Key Role 6: Demonstrate professional competence in social work practice.
- Work within agreed standards of social work practice and ensure own professional development.
- Manage complex ethical issues, dilemmas and conflicts.
It will also introduce you to the following academic standards as set out in the social work subject benchmark statement:
5.1.1 Social work services, service users and service carers.
5.1.3 Values and ethics.
Problem-solving skills.
5.5.3 Analysis and synthesis.
5.6 Communication skills.
5.7 Skills in working with others.
Part One: Understanding Ethical Dilemas between Legal and Social Work Practice in Youth Justice
Jane Pickford
Introduction
The youth justice system in England and Wales caters for young people who get into trouble with the police who are aged between 10–17 (inclusive). Youth justice practice is unlike any other area of social work because your client, no matter how harsh their background, will be viewed primarily as a wrongdoer who deserves to feel the weight of legal powers pressing against them. When this force is applied, you may find that some of the caring precepts of your profession become challenged, diluted and on occasion, negated.
Consequently, the discord between social work ethics and legal principles is perhaps no more keenly felt than in work with juvenile suspects and law-breakers.

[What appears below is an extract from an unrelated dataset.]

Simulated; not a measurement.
{"formula": "MgSeO3", "space_group": "Pnma", "property": "band gap under pressure", "method": {"name": "r²SCAN, from cells of slightly less and more volume with the shape and atoms relaxed, at 0 K", "program": "dft", "known_error": "In our tests of r²SCAN on nine mostly stiff crystals without moments, the gap's dE/d ln V was on average 1.0 eV from the measured one and its dE/dP 7 meV per GPa, though a soft crystal's error per GPa can be many times that."}, "notes": ["The remaining notes are on the crystal's structure and ground state.", "A crystal with this formula and space group has been made, but this one began from another, predicted structure, and needn't have the same arrangement of atoms.", "The gap in r²SCAN is typically 20 to 30% too narrow, by our tests."], "caution": "Some of these results are doubtful; see the notes after them.", "structure": {"cell": {"a": 5.584, "b": 5.393, "c": 9.163}, "sites": [["Mg", "4c", 0.0022, 0.25, 0.226], ["Se", "4c", 0.3921, 0.25, 0.9086], ["O", "4c", 0.2719, 0.25, 0.0786], ["O", "8d", 0.2411, 0.5021, 0.3277]], "relaxed_in": "r²SCAN", "starting_structure": "a calculated one from the Open Quantum Materials Database"}, "values": {"gap_slope_with_pressure_meV_per_GPa": -4.1, "gap_slope_with_log_volume_eV": 0.31, "least_direct_gap_slope_with_log_volume_eV": -1.19, "hydrostatic_bulk_modulus_GPa": 75.6}, "ground_state": {"method": "r²SCAN", "program": "dft", "energy_above_hull_meV_per_atom": 45, "band_gap_eV": 5.09, "magnetic_order": "none"}, "notes_on_the_results": {"notes": ["With 2% less and more volume (steps of 0.02 in ln V), and the shape and atoms relaxed, the pressure changes by +1.57 and −1.46 GPa, which is a bulk modulus of 75.6 GPa. Each 1% of volume changes a by 0.53%, b by 0.18% and c by 0.29%.", "The r²SCAN gap changes by −8 meV when squeezed and by +4 meV when stretched, so dE/d ln V is 0.31 eV and dE/dP is −4.1 meV per GPa. The two sides differ, so that slope is rough.", "The least direct gap changes by +23 meV when squeezed and by −24 meV when stretched, so its dE/d ln V is −1.19 eV and its dE/dP is 15.7 meV per GPa.", "A slope of under 1 eV in the volume is within the method's error, so even its sign is unsure.", "The remaining notes are on the crystal's structure and ground state.", "The crystal lies 45 meV per atom above another structure of this formula, one built by analogy with a form of NiSeO₃, in space group C2/c."]}, "run_times": {"this_property": ["r²SCAN relaxation in a fixed cell, 6 runs (20 atoms, 150 k-points): from 14 s (2 steps) to 40 s (6 steps) on 16 vCPUs (Intel Xeon), summing to 2.6 min.", "r²SCAN single point with band energies, 3 runs (20 atoms, 36 k-points, bands at 23 k-points): 27 to 28 s each on 4 vCPUs (Intel Xeon), summing to 82 s.", "Together these used 48 vCPU-minutes."]}}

In some instances welfare instincts that practitioners are trained to develop within a culture of safeguarding and child protection, hit a legal brick wall when confronted with principles of justice and victims’ rights.
In the first part of this chapter, you will be introduced to the ethical conflicts involved in youth justice social work. This will include examining dominant concepts of childhood that have undoubtedly impacted upon our juvenile justice system, explaining the traditional conflicting theories of youth justice and of criminology, as well as analysing how our youth justice system fares when faced with moral and legal standards imposed by international conventions and human rights legislation. In addition, it will be useful to outline statistics in relation to trends in youth offending, risk factors and custody rates, in order to contextualise our investigations.
The second part of the chapter provides an examination of the values and ethics underpinning social work practice and the regulatory frameworks in place to ensure practice is in accordance within the values and ethics fundamental to the social work profession. It considers the application of social work values to practice and potential ethical dilemmas facing social workers in their practice with children and young people who offend.
But first, let's introduce the nature of the big ethical problem for youth justice practitioners.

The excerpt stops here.